Marconi enjoyed early success, by September 2000 shares reached a high of £12.50. However this spending spree was to cause major problems for Marconi as the purchases were at a premium (approaching the height of the dot-com boom). During the 2000/2001 period the dot-com and telecoms industries suffered major downturns. Marconi's orderbook began to dry up as major clients such as the BT Group cut spending dramatically. On Wednesday July 4 2001 Marconi suspended trading of its shares, announced 4,000 job cuts and issued a profits warning. The following day the company's share price crashed 54%, in part due to the alarm caused by the suspension of trading.

In September 2001 Marconi issued a second profits warning. This forced the resignation of CEO George Simpson and Chairman Sir Roger Hurn. (Finance Director John Mayo was forced out earlier).

Reorganisation

New management started the task of reducing the company's debts and in November detailed the scale of the company's downturn, losses of over £5bn (against sales of £2.5bn) and a net value of £867m (£25bn in 2000).

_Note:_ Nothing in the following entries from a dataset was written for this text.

Properties predicted by machine learning for materials that may not exist

AlBiSe [Pnma], calculated at 300 K; ML-r2SCAN+rVV10; lattice thermal conductivity at a crystallite size of 100 nm 2.48 W/(m·K)
MgCdS2 [I-42d], at 300 K; ML-r²SCAN; lattice thermal conductivity at a crystallite size of 100 nm 3.40 W/(m·K)
MgCu₂SiTe₂S₂ [Cmcm], calculated at 300 K; ML-r²SCAN; lattice thermal conductivity at a crystallite size of 100 nm 1.82 W/(m·K)
GaBiS₃ [R3̄], calculated at 300 K; ML-r2SCAN+rVV10; lattice thermal conductivity at a crystallite size of 100 nm 1.24 W/(m·K)
Ir₂AlMg₆O₁₂ [C2/m], calculated at 300 K; ML-r²SCAN; lattice thermal conductivity at a crystallite size of 100 nm 7.0 W/(m·K)
BaLi2Mg2ZnSiTe7 [I-42m], at 300 K; ML-r2SCAN+rVV10; lattice thermal conductivity at a crystallite size of 100 nm 0.82 W/(m·K)
PaLiF₆ [R3̄], calculated at 300 K; ML-r²SCAN; lattice thermal conductivity at a crystallite size of 100 nm 1.41 W/(m·K)
TiV2O6H2 [P-3], at 300 K; ML-r2SCAN+rVV10; lattice thermal conductivity at a crystallite size of 100 nm 5.7 W/(m·K)
ordered InTe₀.₅Se₀.₅ [P6̄m2], calculated at 300 K; ML-r2SCAN+rVV10; lattice thermal conductivity at a crystallite size of 100 nm 3.06 W/(m·K)
SrGa2Te2S2 [Cccm], at 300 K; ML-r2SCAN+rVV10; lattice thermal conductivity at a crystallite size of 100 nm 1.19 W/(m·K)
Rb2Ba3Cu2As2S10 [C2/m], at 300 K; ML-r2SCAN+rVV10; lattice thermal conductivity at a crystallite size of 100 nm 0.48 W/(m·K)
VInMgO₄ [P4₁22], calculated at 300 K; ML-r2SCAN+U; lattice thermal conductivity at a crystallite size of 100 nm 8.0 W/(m·K)
LaOBr [P4/nmm], calculated at 300 K; ML-r²SCAN; lattice thermal conductivity at a crystallite size of 100 nm 4.27 W/(m·K)
Ba₆CoC₂N₇ [P2₁2₁2], calculated at 300 K; ML-r²SCAN; lattice thermal conductivity at a crystallite size of 100 nm 0.86 W/(m·K)
BMoO3 [Pnma], at 300 K; ML-r2SCAN+U; lattice thermal conductivity at a crystallite size of 100 nm 11.3 W/(m·K)
Cs₂MoO₆Se [Pnma], calculated at 300 K; ML-r²SCAN; lattice thermal conductivity at a crystallite size of 100 nm 0.63 W/(m·K)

On Monday March 19 2003 shares in the newly restructured Marconi Corporation started trading. In a debt for equity swap shareholders were given 0.5% of the new company, the rest of the shares were held by the company's creditors.

The crash in the company share price and subsequent debt for equity swap had significant implications for many of the company's current and former employees, many of whom had invested in the company through employee share buying schemes. This included many former GEC employees who had transferred to BAE Systems under the Marconi Electronic Systems demerger. There are reports of individual employees losing tens of thousands of pounds.

In September 2004 Marconi announced it had settled its remaining debts, at one stage over £4bn.

21CN failure

In April 2005 it was announced that Marconi had failed to win part of BT's £10 billion 21st Century Network transformation project. This will see the UK's present AXE/System X Public Switched Telephone Network (PSTN) changed to an Internet Protocol (IP) system. Marconi (as GEC) was instrumental in the development of System X. The prospect of being frozen out of the large scale BT project caused the share price to drop 40% in one day and led to the announcement of 800 job losses and the closure of their Liverpool factory.

The fact that Marconi Corporation plc received no major 21CN contract was a major surprise. An example of analysis before BT announced the winners of contracts is Dresdner Kleinwort Wasserstein's: [Marconi is] so advanced with its products and so entrenched with BT Group plc that its selection looks certain."

Ericsson deal

Shortly after the failure to secure part of 21CN, it became clear that Marconi was a likely takeover target. Huawei Technologies, a Chinese telecoms company, became the name commonly mentioned in the UK business press due to its existing partnerships with Marconi. [link] However by October 2005 Huawei was displaced by Ericsson and Alcatel as the likely victors. On October 25 Ericsson was announced as the winner with a bid of around £1.2bn ($2.1bn). The acquisition was completed on January 23, 2006 effective as per January 1, 2006. The Marconi name will still be used as brand within Ericsson.

Marconi's remaining UK operations were renamed telent plc.

Timeline

Notes

There are many companies that have Marconi in their name. This is mainly due to various diversification and consolidation over the history of the group. For example, several defense industry partnerships bearing the name "Marconi" are no longer associated with Marconi PLC following GEC's sale of its defense interests and merging of its communications groups to form Marconi Communications before the group's evolution to Marconi PLC.